A lot of my friends are currently trying to decide whether or not to have a second baby. Actually, they are writhing in a sort of tortured late '30s angst trying to decide whether to have a second baby.
I get it. Here you are, you've got your mate and your career and your one completely, ridiculously doted upon offspring. You still get to go out with the girls every now and again. You're having sex once or twice a week. Your body is more or less back where it belongs. You've got it worked out. Why mess it up?
It's not a bad question to ask yourself. But I find that I have little patience for the dithering. Maybe because giving birth to twins knocked me off my axis so profoundly that I never really got to the part where I felt like I had it all worked out. Maybe because I'm jealous.
I imagine life with one baby as a kind of gauzy, pink-tinged Gerber commercial in which you have hours a day in which you are required to do nothing more than suck on perfect little infant toes. If I only had one baby, I tell myself, I would never lose my temper, or yell, or say things like, "when you learn to cook your own dinner, you can start complaining about the food" to three-year-old children.
I suppose what I am saying is, I am not the person to ask when you are considering having a second child. I always knew I wanted two children. I was wholeheartedly committed to the idea of two from the beginning. But that's not why I am not the person to ask.

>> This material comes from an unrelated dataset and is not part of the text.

Compound & Space group & System & Theory & Remark & Result & experimental value \\
\hline
ZrRu2Si2 & I4/mmm & - & DFT (r2SCAN) & - & lattice parameter a 4.078 Å; length of lattice vector c 9.330 Å; D$_{calc}$ 7.481 g/cc; mean NN distance 2.492 Å; mean bond length at the Si site for 5-fold coordination 2.346 Å & - \\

I am not the person to ask because there are many times when I want to grab my friends by the shoulders and shout, "Don't do it." I want to tell them that it will indeed mess everything up in all the ways they suspect. I want to warn them about never really being able to enjoy a lazy Sunday, or eat an uninterrupted meal, or have twice weekly sex again. I want to tell them about that weird shrewish voice that will come out of their mouths when their children are bickering, and how the idea of going out to a restaurant with the whole family will seem like an impossible dream.
Half the time.
The other half of the time I want to tell them to quit their hand wringing and get knocked up already. Join me in my messy, wonderful suffering. Enlarge your heart. Join the human family. Get in here and root around a little.
Mostly I don't say any of it. Mostly I shrug and say I don't know. Because, of course, I don't. If you are waiting for the right answer, forget it. There is no right answer.
I am of the best-guess-and-no-guarantees school of decision making. Go with your gut and hope it works out. That's how I approached my marriage and my career and the decision to become a parent in the first place.
And really, the big decisions are just a mixed-bag of emotions anyway— moments of despairing defeat and moments of profound and blissful joy. And in between lots and lots of moments of folding the laundry or watching crap TV or running out to the all-night Safeway to buy milk. Sometimes you are the luckiest girl in the world, and sometimes you look over and think, "This? Really?" And there's probably nothing more we can ask for.